Mullakkara then moved on to the appropriation of Patel by the BJP. “When the BJP says that Patel is the tallest leader in the Congress, you should realise the danger,” he told the opposition. Prime minister Narendra Modi had recently unveiled the statue of Vallabhai Patel in Gujarat, in Gandhi's own homeland. “Patel was only as tall as himself. Nehru was taller than Patel. But Gandhi was three times taller than Nehru,” Mullakkara said, as if trying to impress upon the Congressmen their secular lineage.
He said this also reflected a certain brashness that had come to define the right-wing forces now. “If earlier they were hesitant to take on Gandhi, now they have been emboldened. That is why they so callously shoot a cut out of Gandhi and call for the resurrection of Godse. Then they post this murder on social media,” Mullakkara said. “This is tragedy,” he added.
Mullakkara used a Vivekananda story to convey that the Congress stand during the Sabarimala controversy was a return to darkness. “One night, a thief, a lover, and a child comes across a tree stump. The thief thinks it is the police, the lover thinks it is his beloved, and the child thinks it is a ghost. What misled the three was nothing but the absence of light,” he said.

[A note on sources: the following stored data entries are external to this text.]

{"formula": "Ru3Ir", "sg": "Pm-3m", "xc": "GGA-PBEsol", "ρ(300 K) [uOhm cm]": 7}
{"formula": "AlInScN3", "sg": "P3m1", "case": "biaxially strained by +2% in the (0001) plane", "xc": "r2SCAN+rVV10", "volume per atom [A^3/atom]": 11}
{"formula": "Ga3Nb3Ti3Zr2Hf", "sg": "Cmm2", "xc": "r2SCAN meta-GGA", "volume per atom [A^3/atom]": 18}
{"formula": "Ti2Si", "sg": "I4/mcm", "xc": "PET-OMat-S (machine-learned potential)", "volume per atom [A^3/atom]": 16}
{"formula": "Co2SiGe2", "sg": "P-3m1", "case": "same cell size and shape as Co2GaGe2", "xc": "r2SCAN meta-GGA", "lowest zone-centre optic mode frequency (negative when imaginary) [cm-1]": 102.1}
{"formula": "WCo5", "sg": "P-62m", "xc": "r2SCAN meta-GGA", "electronic density of states near the Fermi level (within about 0.2 eV) [states/eV per atom]": 0.958, "spin polarisation near the Fermi level [%]": -39.33, "largest single-site spin moment (m_max) [μB]": 1.550}
{"formula": "InSrBaAsO6", "sg": "F-43m", "xc": "r2SCAN meta-GGA", "volume per atom [A^3/atom]": 13}
{"formula": "SrSF6", "sg": "C2", "xc": "HSE06 hybrid DFT", "theoretical minimum direct band gap [eV]": 6.340}
{"formula": "Nb2CdO6", "sg": "C2/m", "xc": "r2SCAN meta-GGA", "remark": "doubtful", "me* [mₑ]": 1.47}
{"formula": "BaGeO3", "sg": "R-3", "case": "biaxially strained by +1% in the (11-20) plane", "xc": "GGA-PBEsol", "remark": "without LO-TO splitting", "ω_max(Γ) [cm-1]": 663}
{"formula": "Sc3Sb2Te", "sg": "P-3m1", "xc": "SevenNet-0 (machine-learned potential)", "elastic constant C44 [GPa]": 32.70, "Poisson's ratio from the Hill-averaged bulk and shear moduli": 0.331, "polycrystalline P-wave velocity [km/s]": 3.948, "transverse elastic wave velocity in the polycrystal [km/s]": 1.986, "Debye temperature ΘD from the average sound velocity [K]": 224.2}
{"formula": "WMo2", "sg": "P-1", "case": "+1.5% biaxial strain in the (010) plane", "xc": "PET-MAD-S 1.6 (machine-learned potential)", "remark": "without LO-TO splitting", "ω_max(Γ) [cm-1]": 214}
{"formula": "Zn2Pb2STe3", "sg": "Pm", "xc": "r2SCAN meta-GGA", "ΔEf [eV atom⁻¹]": -0.5}
{"formula": "B3As2Sb", "sg": "Imm2", "xc": "vdW-DF3-opt1", "remark": "doubtful: it includes the strain energy of another functional's geometry", "ΔEf [eV atom⁻¹]": 0.1}
{"formula": "NaBVO4", "sg": "I-4", "xc": "r2SCAN meta-GGA", "net spin moment [Bohr magnetons per atom]": 0.1}
{"formula": "NiPdF6", "sg": "R-3", "xc": "PBE0", "theoretical Eg [eV]": 4.4}
{"formula": "TlCaSbBr2Cl4", "sg": "C2", "case": "-1.5% uniaxial strain parallel to [001]", "xc": "HSE06 hybrid DFT", "theoretical minimum direct band gap [eV]": 3.900}
{"formula": "CsN2", "sg": "I4/mmm", "case": "same cell size and shape as CsO2", "xc": "GGA-PBEsol", "theoretical Eg [eV]": 0.0}
{"formula": "CrHfN", "sg": "P4/nmm", "xc": "r2SCAN meta-GGA", "mass per unit volume [g/cm^3]": 11.45, "mean nearest-neighbour distance [angstrom]": 2.124, "lattice parameter along the a axis [angstrom]": 3.103, "cell length c [angstrom]": 7.367, "mean Hf-site bond distance (CN = 5) [angstrom]": 2.223}
{"formula": "CuCaTeF", "sg": "P4/nmm", "xc": "HSE06 hybrid DFT", "ΔEf [eV atom⁻¹]": -2.0}
{"formula": "Li5H4F", "sg": "R-3m", "xc": "HSE06 hybrid DFT", "mass per unit volume [g/cm^3]": 1.199, "mean nearest-neighbour distance [angstrom]": 1.995, "lattice parameter along the a axis [angstrom]": 2.825, "cell length c [angstrom]": 34.70, "mean Li-site bond distance (CN = 6) [angstrom]": 2.000}
{"formula": "PtTi2W", "sg": "P4/mmm", "xc": "AM05", "electronic density of states near the Fermi level (within about 0.2 eV) [states/eV per atom]": 0.612, "mean Fermi speed [10⁵ m/s]": 3.984}
{"formula": "HfTiS3Se", "sg": "P3m1", "xc": "r2SCAN+rVV10", "mass per unit volume [g/cm^3]": 5.136, "mean nearest-neighbour distance [angstrom]": 2.503, "lattice parameter along the a axis [angstrom]": 3.562, "cell length c [angstrom]": 11.82, "mean Ti-site bond distance (CN = 6) [angstrom]": 2.505}
{"formula": "CaSr7As4", "sg": "C2/m", "xc": "SCAN+rVV10", "volume per atom [A^3/atom]": 32}
{"formula": "ScIrSn", "sg": "F-43m", "xc": "HSE06 hybrid DFT", "elastic constant C44 [GPa]": 31.34, "Poisson's ratio from the Hill-averaged bulk and shear moduli": 0.368, "polycrystalline P-wave velocity [km/s]": 4.376, "transverse elastic wave velocity in the polycrystal [km/s]": 2.000, "Debye temperature ΘD from the average sound velocity [K]": 242.7}
{"formula": "Sc4Si3", "sg": "I-43d", "xc": "HSE06 hybrid DFT", "electronic density of states near the Fermi level (within about 0.4 eV) [states/eV per atom]": 0.365}
{"formula": "RuV2NbN4", "sg": "P3m1", "xc": "r2SCAN meta-GGA", "ΔEf [eV atom⁻¹]": -0.8}
{"formula": "PtPbS", "sg": "Pca21", "xc": "r2SCAN meta-GGA", "volume per atom [A^3/atom]": 21}
{"formula": "CuInSe2", "sg": "P-4m2", "case": "-1.5% biaxial strain in the (001) plane", "xc": "GGA-PBEsol", "lowest zone-centre optic mode frequency (negative when imaginary) [cm-1]": 50.72, "orientation-averaged phonon thermal conductivity at 300 K [W/mK]": 8.193, "κ_lat ⊥ c at 300 K [W/mK]": 8.445, "lattice thermal conductivity parallel to c (300 K) [W/mK]": 7.688, "mean phonon thermal conductivity κph at 300 K, excluding phonon-isotope scattering [W/mK]": 8.282, "observed": "unstrained CuInSe2 (I-42d): thermal conductivity 0.086 W/(cm K) (273 K); unstrained CuInSe2 (chalcopyrite, I-42d): thermal conductivity 3.7 W/(m K) (300 K)"}
{"formula": "MoMgN2", "sg": "P63/mmc", "xc": "vdW-DF", "volume per atom [A^3/atom]": 10, "observed": "volume 9.68 Å³/atom (298 K, diffraction)"}
{"formula": "rhombohedral InSe", "case": "biaxially strained by -2% in the (0001) plane", "xc": "r2SCAN+D4", "total energy per atom referenced to zero strain [meV atom⁻¹]": 6.752, "average in-plane stress (tensile positive) [GPa]": -1.824}
{"formula": "Ca4PSbBr2", "sg": "P2/m", "xc": "GGA-PBEsol", "remark": "without LO-TO splitting", "ω_max(Γ) [cm-1]": 254}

Mullakkara had his own take for the namajapa protests. He said the namajapa chants were not prayers. “It was nothing but a slogan-shouting. A slogan is the demonstration of one's might but a prayer is the throbbing of one's heart,” he said.
The communist leader also said that had Gandhi and Karl Marx met today they would have shook hands as comrades. “They are closer than you think,” Mullakkara told the house.